This award is funded under the American Recovery and Reinvestment Act of 2009 (Public Law 111-5).
This research analyzes the effectiveness of substantive political settlements in ending international conflict. The recent literature on peace agreements often concludes that treaty terms matter little in determining the durability of peace following interstate conflict. The authors argue that this conclusion results from the use of datasets and tests that are ill-suited for examining the role of issue settlement following conflict. Previous research has examined whether negotiation took place, not whether a substantive agreement was actually research. Previous studies have also focused on the peace agreements that follow wars and deadly conflicts, possibly ignoring the many successful agreements that have avoided conflict escalation to war.
The principal investigators plan to collect and analyze data on all negotiated settlement outcomes in the Correlates of War Militarized Interstate Dispute (MID) dataset. These data include all threats, displays or uses of force between two or more countries from 1816 to 2001. The PIs will examine the issues at dispute in each conflict and will then match these issues to the agreement ending the conflict. Analysis of this data will take many forms, including qualitative case studies of the various settlements and statistical analyses of the effects of issue settlement.
In addition to the immediate impact on the peace agreement literature, the analyses completed with this dataset have important implications for the scholarly literatures on studies of rivalry, territorial conflict, the bargaining literature, and research programs based on more general theories of cooperation and treaty formation. Each of these literatures has used the dichotomous imposed/negotiated settlement variable in analyses of MID data. Richer information on settlement types would allow more comprehensive tests of these theories.

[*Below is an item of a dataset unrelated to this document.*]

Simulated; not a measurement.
{"material": "amorphous SiO₂/largely crystalline HfO₂ with an oxide layer of 50% In and 50% Sn", "family": "dipole layers between amorphous silica and largely crystalline hafnia", "design": {"dopant": "Sn", "codopant": "In", "share": 50}, "added_cations_1e14_per_cm2": {"In": 3.63, "Sn": 3.63}, "method": "Learned potentials made this structure. NEP89 quenched the two films, and PET-MAD relaxed them, and then, with every mass set to 25 u, melted the middle of the stack at 5000 K, held it at 3200 K for 4.5 ps, cooled it to 1400 K in 9 ps and then to 100 K, and relaxed it. r²SCAN at 500 eV (PAW, Γ point, dipole correction) then relaxed it for up to 12 steps, towards 0.12 eV/Å. Atoms tagged 0 stayed where the potentials put them, and those tagged 2 moved as one body. The undoped stacks' and crystalline oxides' values were calculated beforehand in the DFT code, with the same PAW files. A threshold shift is the vacuum step of a blank, which is the same stack with a layer of HfO₂, less this stack's.", "check_against_measurements": "This method missed its check: for six elements, differences between mean shifts were 0.32 V off, where 0.25 was allowed and predicting no change gives 0.44. That supports a large change's direction, and not its size. The other quantities are unchecked. No measured shift was compared for In. No measured shift was compared for Sn.", "limits": "There is no silicon channel, gate metal or fixed charge, and the layer was put at the interface by hand. The potentials have no explicit long-range electrostatics. PET-MAD's energies favour large dipoles more than r²SCAN's do, so it probably exaggerates differences between layers. The slab's free faces can set its gap. The melt's height is fixed by an assumed volume for each oxide, which the added thickness mostly repeats.", "note": "This is one small glass. Its step scatters from glass to glass by 0.6 to 1.2 V, depending on the layer, so only the mean of many is a prediction. A state's shares are as the DFT code divides it among the atoms, and another division would give other shares.", "zero_of_the_shifts": "The blank only adds HfO₂ to HfO₂, which should shift nothing, yet its vacuum step lies 0.26 ± 0.05 V from that of the stack with no layer, for an unknown cause. So the zero of these shifts is unsure by about that much, and those from the blank were mostly more negative than the measured ones. This layer's mean shift is negative from the blank and positive from the stack with no layer, so the calculation doesn't show which way it moves a threshold.", "threshold_shift_of_all_cells_V": {"mean": -0.106, "standard_error": 0.069, "cells": 125, "mean_from_the_stack_with_no_layer": 0.149}, "r2SCAN": {"vacuum_step_hafnia_less_silica_eV": -1.706, "slab_gap_eV": 2.634, "highest_filled_state_shares": {"O": 0.93, "Si": 0.0, "Hf": 0.03, "In": 0.03, "Sn": 0.0}, "lowest_empty_state_shares": {"O": 0.6, "Si": 0.02, "Hf": 0.05, "In": 0.06, "Sn": 0.27}, "threshold_shift_V": -0.68, "largest_force_left_eV_per_angstrom": 0.38, "dopants": {"In": {"effective_coordination_number": 4.59, "oxygen_bond_angstrom": 2.111, "share_of_its_oxygens_on_Si": 0.47, "share_of_its_oxygens_on_Hf": 0.53}, "Sn": {"effective_coordination_number": 5.64, "oxygen_bond_angstrom": 2.072, "share_of_its_oxygens_on_Si": 0.37, "share_of_its_oxygens_on_Hf": 0.63}}, "Si_O_Si_bridges": 41, "oxygens_on_one_Si": 14, "O_O_bonds": 0}, "structure_from_the_learned_potentials": {"cell_angstrom": [10.5, 10.5, 29.0], "elements": "O Si Si Si O O O Si O O O Si Si O Si O Si Si Si O Si O O Si O O O Si Si O O O O O Si O O Si O O Si O O O O Si O O Si O O O O Si O Si O O O Si Si O O Si O O O O O O O O Hf O O Hf O O O O Hf O O Hf Hf O Hf O O O Hf O Hf O O O O O Hf O Hf O O O Hf O O Hf O O Hf Hf O O Hf O O O O Hf Hf O O O O Hf O Hf O O Hf O O O Hf O O O Hf O Hf O O Hf O O In O O Sn Sn Sn O O O O In O In O Sn O In O O O", "tags": "1110001111100100011011100101100111000101100000110010101100000111001000012121221112122112221111122121211122121111212222112211112222121122222211211111111111111111111111", "positions_angstrom": [[10.324, 4.122, 14.727], [3.836, 4.306, 11.434], [6.386, 7.352, 9.224], [1.159, 3.825, 5.996], [6.919, 7.622, 6.012], [6.469, 1.469, 6.233], [10.151, 3.899, 9.833], [9.738, 2.541, 10.668], [6.898, 9.338, 13.499], [7.856, 10.074, 11.001], [5.46, 8.478, 9.935], [8.874, 3.632, 6.321], [10.361, 4.846, 8.496], [4.228, 7.434, 17.363], [3.841, 4.795, 5.8], [1.033, 4.197, 7.583], [7.846, 0.888, 6.91], [7.368, 0.808, 10.058], [4.692, 9.901, 9.959], [4.77, 3.497, 5.401], [6.554, 5.564, 11.82], [10.032, 1.111, 9.967], [1.875, 0.198, 13.128], [8.081, 8.376, 6.895], [1.217, 0.791, 8.232], [1.346, 5.75, 16.214], [1.856, 8.238, 7.413], [9.798, 2.746, 15.476], [0.516, 10.468, 9.411], [8.982, 2.022, 6.615], [10.392, 9.069, 8.865], [5.417, 4.336, 11.853], [5.994, 6.76, 12.738], [2.198, 8.174, 12.396], [2.26, 1.358, 7.13], [3.602, 4.779, 7.399], [3.718, 9.927, 8.623], [8.185, 9.93, 12.598], [2.317, 4.683, 5.207], [8.026, 2.245, 10.728], [0.412, 5.63, 14.81], [7.567, 8.204, 8.455], [1.594, 2.268, 5.981], [10.159, 4.002, 5.37], [4.715, 6.122, 5.478], [6.066, 3.047, 6.284], [9.882, 6.812, 14.793], [5.727, 0.68, 10.028], [0.318, 7.854, 7.889], [0.245, 6.421, 8.662], [1.453, 10.012, 10.614], [8.157, 9.908, 6.354], [0.252, 1.578, 14.776], [4.162, 3.597, 8.341], [10.452, 2.588, 12.117], [2.683, 6.759, 13.012], [7.372, 3.883, 5.759], [3.384, 2.216, 7.942], [7.768, 0.681, 8.496], [3.17, 9.232, 7.247], [5.41, 7.195, 6.488], [3.893, 4.095, 9.828], [6.798, 6.221, 10.312], [2.35, 9.716, 11.895], [5.585, 6.609, 8.003], [2.811, 0.039, 6.353], [3.864, 9.965, 11.363], [9.612, 7.793, 6.768], [8.996, 4.578, 7.644], [4.389, 8.449, 6.556], [5.712, 3.369, 7.856], [3.337, 5.823, 11.872], [4.198, 0.151, 23.364], [6.81, 7.122, 18.11], [5.67, 0.152, 21.979], [3.219, 0.136, 19.671], [2.906, 8.908, 23.736], [8.191, 7.15, 21.785], [4.314, 1.884, 19.971], [7.035, 8.882, 20.048], [8.194, 3.693, 19.692], [8.194, 3.651, 21.786], [9.537, 8.847, 19.906], [4.198, 3.651, 23.367], [6.782, 5.404, 22.271], [5.849, 1.696, 16.368], [7.008, 0.553, 15.12], [5.666, 7.152, 21.977], [0.099, 1.901, 23.787], [0.099, 8.902, 23.79], [5.73, 1.849, 18.379], [7.086, 0.108, 18.14], [5.596, 5.245, 17.741], [7.019, 1.891, 20.1], [6.96, 3.741, 18.117], [2.945, 0.152, 21.778], [5.346, 8.9, 23.792], [1.817, 8.919, 20.113], [9.45, 3.651, 23.367], [5.867, 1.937, 13.859], [1.532, 5.406, 22.265], [4.525, 0.173, 18.116], [9.828, 0.135, 18.114], [1.766, 5.481, 20.076], [1.536, 1.903, 22.264], [0.414, 7.154, 21.974], [7.136, 5.446, 20.207], [6.786, 1.901, 22.272], [4.43, 3.434, 18.015], [1.77, 7.258, 18.203], [0.721, 5.408, 18.303], [5.738, 9.018, 18.065], [5.67, 3.652, 21.98], [4.384, 8.792, 19.709], [1.534, 8.904, 22.262], [0.419, 0.153, 21.973], [0.097, 5.403, 23.79], [5.344, 5.403, 23.793], [9.494, 2.084, 19.703], [3.213, 3.593, 19.637], [9.448, 7.152, 23.367], [8.196, 0.145, 21.786], [9.514, 5.203, 19.238], [10.068, 2.911, 17.06], [4.28, 5.502, 19.392], [8.412, 0.129, 19.647], [2.943, 3.654, 21.783], [9.453, 0.149, 23.366], [8.157, 5.404, 23.74], [8.159, 1.904, 23.741], [8.228, 7.185, 19.597], [2.903, 5.408, 23.736], [2.68, 2.826, 14.838], [5.05, 4.92, 15.932], [6.784, 8.902, 22.27], [2.939, 7.161, 21.781], [0.418, 3.654, 21.974], [2.907, 1.904, 23.735], [4.195, 7.154, 23.365], [5.347, 1.901, 23.793], [3.216, 7.197, 19.697], [8.739, 9.842, 15.616], [8.157, 8.901, 23.743], [5.826, 7.83, 14.388], [8.173, 0.901, 13.277], [8.245, 2.486, 15.159], [0.095, 9.953, 14.544], [9.614, 9.255, 12.861], [2.918, 3.14, 12.023], [0.491, 9.004, 18.419], [0.551, 1.801, 18.445], [1.62, 2.285, 13.294], [1.2, 8.865, 16.079], [7.853, 4.765, 12.36], [3.605, 7.247, 14.369], [1.827, 0.184, 18.17], [4.656, 3.015, 15.216], [1.658, 3.623, 18.303], [7.494, 2.896, 13.038], [1.809, 1.871, 20.131], [2.594, 7.431, 16.22], [5.908, 9.348, 15.944], [8.647, 7.799, 16.066], [9.674, 7.395, 17.858], [7.021, 6.815, 15.41], [1.496, 5.86, 13.624]]}, "structure_after_r2SCAN": {"cell_angstrom": [10.5, 10.5, 29.0], "elements": "O Si Si Si O O O Si O O O Si Si O Si O Si Si Si O Si O O Si O O O Si Si O O O O O Si O O Si O O Si O O O O Si O O Si O O O O Si O Si O O O Si Si O O Si O O O O O O O O Hf O O Hf O O O O Hf O O Hf Hf O Hf O O O Hf O Hf O O O O O Hf O Hf O O O Hf O O Hf O O Hf Hf O O Hf O O O O Hf Hf O O O O Hf O Hf O O Hf O O O Hf O O O Hf O Hf O O Hf O O In O O Sn Sn Sn O O O O In O In O Sn O In O O O", "tags": "1110001111100100011011100101100111000101100000110010101100000111001000012121221112122112221111122121211122121111212222112211112222121122222211211111111111111111111111", "positions_angstrom": [[10.657, 4.157, 14.352], [3.81, 4.464, 11.383], [6.367, 7.38, 9.218], [1.159, 3.825, 5.996], [6.919, 7.622, 6.012], [6.469, 1.469, 6.233], [10.155, 3.917, 9.828], [9.708, 2.551, 10.602], [6.918, 9.324, 13.468], [7.829, 10.1, 10.981], [5.456, 8.518, 9.934], [8.874, 3.632, 6.321], [10.361, 4.846, 8.496], [4.567, 7.535, 16.411], [3.841, 4.795, 5.8], [1.033, 4.197, 7.583], [7.846, 0.888, 6.91], [7.348, 0.824, 10.038], [4.694, 9.944, 9.938], [4.77, 3.497, 5.401], [6.549, 5.64, 11.842], [9.932, 1.141, 9.86], [1.845, 0.342, 13.051], [8.081, 8.376, 6.895], [1.217, 0.791, 8.232], [1.469, 6.028, 15.896], [1.856, 8.238, 7.413], [9.872, 2.989, 15.267], [0.451, 10.506, 9.363], [8.982, 2.022, 6.615], [10.392, 9.069, 8.865], [5.345, 4.473, 11.926], [6.06, 6.843, 12.78], [2.071, 8.345, 12.102], [2.26, 1.358, 7.13], [3.602, 4.779, 7.399], [3.718, 9.927, 8.623], [8.19, 9.867, 12.557], [2.317, 4.683, 5.207], [7.994, 2.28, 10.696], [0.464, 5.752, 14.569], [7.567, 8.204, 8.455], [1.594, 2.268, 5.981], [10.159, 4.002, 5.37], [4.715, 6.122, 5.478], [6.066, 3.047, 6.284], [9.676, 6.612, 14.819], [5.717, 0.724, 9.984], [0.318, 7.854, 7.889], [0.245, 6.421, 8.662], [1.438, 10.271, 10.562], [8.157, 9.908, 6.354], [0.256, 1.697, 14.754], [4.162, 3.597, 8.341], [10.395, 2.576, 12.058], [2.628, 6.971, 12.691], [7.372, 3.883, 5.759], [3.384, 2.216, 7.942], [7.768, 0.681, 8.496], [3.17, 9.232, 7.247], [5.41, 7.195, 6.488], [3.933, 4.069, 9.83], [6.754, 6.266, 10.323], [2.33, 9.904, 11.8], [5.585, 6.609, 8.003], [2.811, 0.039, 6.353], [3.865, 10.09, 11.334], [9.612, 7.793, 6.768], [8.996, 4.578, 7.644], [4.389, 8.449, 6.556], [5.712, 3.369, 7.856], [3.313, 6.024, 11.593], [4.379, 0.676, 23.019], [7.28, 7.826, 17.768], [5.851, 0.677, 21.634], [3.39, 0.647, 19.313], [3.086, 9.433, 23.391], [8.371, 7.675, 21.44], [4.464, 2.44, 19.609], [7.217, 9.465, 19.756], [8.29, 4.222, 19.317], [8.374, 4.176, 21.441], [9.728, 9.382, 19.509], [4.379, 4.176, 23.022], [6.963, 5.929, 21.926], [5.974, 2.04, 16.04], [7.12, 0.684, 15.01], [5.846, 7.677, 21.632], [0.28, 2.426, 23.442], [0.279, 9.427, 23.444], [5.886, 2.404, 18.018], [7.35, 0.653, 17.735], [5.63, 5.64, 16.935], [7.173, 2.414, 19.74], [7.072, 4.285, 17.715], [3.125, 0.677, 21.433], [5.527, 9.425, 23.447], [1.994, 9.402, 19.734], [9.631, 4.176, 23.022], [5.992, 1.846, 13.539], [1.712, 5.931, 21.92], [4.785, 0.67, 17.89], [10.062, 0.65, 17.778], [1.937, 5.987, 19.762], [1.716, 2.428, 21.919], [0.595, 7.679, 21.629], [7.32, 5.979, 19.879], [6.966, 2.426, 21.927], [4.536, 3.892, 17.559], [2.132, 7.67, 17.814], [0.866, 5.936, 18.008], [6.077, 9.556, 17.88], [5.851, 4.177, 21.635], [4.542, 9.163, 19.207], [1.715, 9.429, 21.918], [0.6, 0.678, 21.628], [0.277, 5.928, 23.445], [5.524, 5.928, 23.448], [9.65, 2.6, 19.373], [3.395, 4.118, 19.238], [9.629, 7.677, 23.022], [8.377, 0.67, 21.441], [9.682, 5.684, 18.984], [10.124, 3.402, 16.804], [4.439, 6.01, 18.842], [8.625, 0.675, 19.305], [3.123, 4.179, 21.438], [9.634, 0.674, 23.021], [8.337, 5.929, 23.395], [8.34, 2.429, 23.396], [8.529, 7.662, 19.316], [3.083, 5.932, 23.391], [2.752, 2.706, 14.77], [5.02, 5.028, 15.241], [6.964, 9.427, 21.925], [3.119, 7.686, 21.436], [0.598, 4.179, 21.629], [3.087, 2.429, 23.39], [4.376, 7.678, 23.02], [5.527, 2.426, 23.448], [3.4, 7.607, 19.424], [8.824, 9.891, 15.534], [8.337, 9.426, 23.398], [5.763, 7.854, 14.436], [8.364, 0.851, 13.249], [8.332, 2.771, 14.917], [0.059, 10.129, 14.333], [9.605, 9.132, 12.78], [2.82, 3.41, 12.057], [0.722, 9.497, 18.002], [0.726, 2.317, 18.119], [1.562, 2.441, 13.268], [1.333, 9.175, 15.816], [7.852, 4.817, 12.294], [3.574, 7.499, 13.973], [2.046, 0.698, 17.796], [4.722, 3.063, 14.699], [1.787, 4.127, 17.974], [7.641, 2.881, 12.847], [1.978, 2.355, 19.78], [2.68, 7.7, 15.825], [6.047, 9.6, 15.804], [8.612, 7.882, 15.984], [10.076, 7.741, 17.632], [6.927, 6.728, 15.496], [1.393, 6.163, 13.322]]}, "run_times": ["melt and quench of 2 cells with the learned potential PET-MAD, 64 runs (166 atoms): 2,500 to 6,075 s each on 4 vCPUs (AMD EPYC, Intel Xeon).", "r²SCAN relaxation, 127 runs (166 atoms): 131 to 1,155 s each on 16 vCPUs (AMD EPYC, Intel Xeon).", "HSE06 single point, 4 runs (166 atoms): 437 to 1,219 s each on 16 vCPUs (AMD EPYC, Intel Xeon)."]}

whose chemical potential is numerically unsure by 0.3 eV or more, and which may be far too few for that solid to grow. All four functionals put every checked deposition from a halide, a carbonyl or RuO4 too far uphill, by about half of its enthalpy's mean size, so a lack of growth, or etching, may be false even where they agree.", "doubt": "On a nitride the model has only some of the states through which a real cycle may run, and the metal has to lose its halogens and organic ligands before it joins the film. That can decide the outcome, so a lack of growth may be false. Whether the film grows up to 400 °C in rev-vdW-DF2 is reversed if a metal atom can join or leave the film with one halogen, as at a kink.", "rev-vdW-DF2": {"outcomes": {"50 to 425 °C": "no growth of TiN", "450 to 575 °C": "self-limited growth", "600 to 650 °C": "no growth of TiN"}, "°C": [100, 150, 200, 250, 300, 350, 400], "Ti in a cycle": [0, 0, 0, 0, 0, 0, 0.013], "N in a cycle": [0, 0, 0, 0, 0, 0, 0.013], "Ti from the precursor alone": [0, 0, 0, 0, 0, 0, 0], "at_400_°C_where_the_cycles_give_no_growth": {"left_on_each_nm2": {"Ti(NH)Br3*": 1.1, "TiNBr3*": 0.67, "TiNBr2*": 0.46, "TiBr4*": 0.096}, "most_limiting_step": "TiNBr* → TiN* + Br*, in the dose and purge of H2. Its barrier on the bare face is 1.04 eV. Made ten times faster both ways, it raises the growth a few cycles later from 0.013 to 0.083, the most of 24 tried that pile up no residue. Over the last 20 of 200 more cycles the mean growth is 0.083 with that haste, and 0.013 without."}}, "r²SCAN+rVV10": {"outcomes": {"50 to 475 °C": "no growth of TiN", "500 to 575 °C": "self-limited growth", "600 to 650 °C": "no growth of TiN"}, "°C": [100, 150, 200, 250, 300, 350, 400], "Ti in a cycle": [0, 0, 0, 0, 0, 0, 0], "N in a cycle": [0, 0, 0, 0, 0, 0, 0], "Ti from the precursor alone": [0, 0, 0, 0, 0, 0, 0], "at_400_°C_where_the_cycles_give_no_growth": {"left_on_each_nm2": {"Ti(NH)Br3*": 1.1, "TiNBr3*": 0.95, "TiNBr2*": 0.16, "TiBr4*": 0.12}, "most_limiting_step": "TiNBr* → TiN* + Br*, in the dose and purge of H2. Its barrier on the bare face is 1.23 eV. Made ten times faster both ways, it raises the growth a few cycles later from 0.00057 to 0.0052, the most of 28 tried that pile up no residue. Over the last 20 of 200 more cycles the mean growth is 0.0052 with that haste, and 0.00057 without."}}, "optB88-vdW": {"outcomes": {"50 to 425 °C": "no growth of TiN", "450 to 575 °C": "self-limited growth", "600 to 650 °C": "no growth of TiN"}, "°C": [100, 150, 200, 250, 300, 350, 400], "Ti in a cycle": [0, 0, 0, 0, 0, 0, 0.0077], "N in a cycle": [0, 0, 0, 0, 0, 0, 0.0077], "Ti from the precursor alone": [0, 0, 0, 0, 0, 0, 0], "at_400_°C_where_the_cycles_give_no_growth": {"left_on_each_nm2": {"TiNBr3*": 1.4, "Ti(NH)Br3*": 0.56, "TiNBr2*": 0.31, "Br*": 0.12}, "most_limiting_step": "TiNBr* → TiN* + Br*, in the dose and purge of H2. Its barrier on the bare face is 1.03 eV. Made ten times faster both ways, it raises the growth a few cycles later from 0.0077 to 0.054, the most of 22 tried that pile up no residue. Over the last 20 of 200 more cycles the mean growth is 0.054 with that haste, and 0.0077 without."}}, "RPBE": {"outcomes": {"50 to 650 °C": "no growth of TiN"}, "°C": [100, 150, 200, 250, 300, 350, 400], "Ti in a cycle": [0, 0, 0, 0, 0, 0, 0], "N in a cycle": [0, 0, 0, 0, 0, 0, 0], "Ti from the precursor alone": [0, 0, 0, 0, 0, 0, 0], "at_400_°C_where_the_cycles_give_no_growth": {"left_on_each_nm2": {"Br*": 2.7}, "most_limiting_step": "The face is still slowly filling with Br, of which the doses remove less than they bring."}}, "rev-vdW-DF2, if every adsorbate crowds every other": {"50 to 450 °C": "no growth of TiN", "475 to 575 °C": "self-limited growth", "600 to 650 °C": "no growth of TiN"}, "rev-vdW-DF2, if a metal atom can join or leave the film with one halogen, as at a kink": {"50 to 300 °C": "no growth of TiN", "325 to 575 °C": "self-limited growth", "600 to 650 °C": "no growth of TiN"}}, "one_simulated_cycle": {"about": "Cycle 5 of rev-vdW-DF2's simulation at 450 °C, on each nm². Only the largest amounts are given.", "doses": [{"dose": "TiBr4", "gases_given_off_less_taken_up": {"TiBr4(g)": -1.3, "TiBr3(g)": 0.8, "HBr(g)": 0.27}, "left_after_its_purge": {"TiNBr3*": 1.6, "TiBr4*": 0.65, "Br*": 0.21}, "change_in_solids": {}}, {"dose": "NH3", "gases_given_off_less_taken_up": {"HBr(g)": 1.7, "NH3(g)": -0.75, "H2(g)": 0.19, "N2(g)": 0.039, "NHNH(g)": 0.017}, "left_after_its_purge": {"TiNBr3*": 1.3, "TiNBr2*": 0.63, "Br*": 0.2, "Ti(NH)Br3*": 0.15}, "change_in_solids": {"TiN(s)": 0.15}}, {"dose": "H2", "gases_given_off_less_taken_up": {"HBr(g)": 0.83, "H2(g)": -0.69, "NH3(g)": 0.14}, "left_after_its_purge": {"TiNBr3*": 0.74, "TiNBr2*": 0.59, "Ti(NH)Br3*": 0.27, "Br*": 0.23, "TiBr4*": 0.15}, "change_in_solids": {"TiN(s)": 0.35}}]}, "simulated_window_up_to_400_°C": {"rev-vdW-DF2": "none", "r²SCAN+rVV10": "none", "optB88-vdW": "none", "RPBE": "none", "agreement": "No functional has one.", "rev-vdW-DF2, if every adsorbate crowds every other": "none", "rev-vdW-DF2, if the steps whose tops weren't found have no barrier": "none", "rev-vdW-DF2, if a metal atom can join or leave the film with one halogen, as at a kink": "325 to 400 °C"}}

The implied policy prescriptions of the current peace agreement literature will also be addressed. The current literature suggests that the balance of capabilities controls the likelihood of peace, and agreements must therefore reflect that balance in order to be durable. Policymakers practicing negotiations based on the current literature are using knowledge gained from a severely selected sample of cases, which is particularly unfortunate if political settlements or enforcement mechanisms can indeed prevent disputes from escalating to war. By broadening the scope of peace agreement research, both temporally and for conflicts short of war, the researchers hope to provide a much better understanding of the necessary conditions for a durable peace.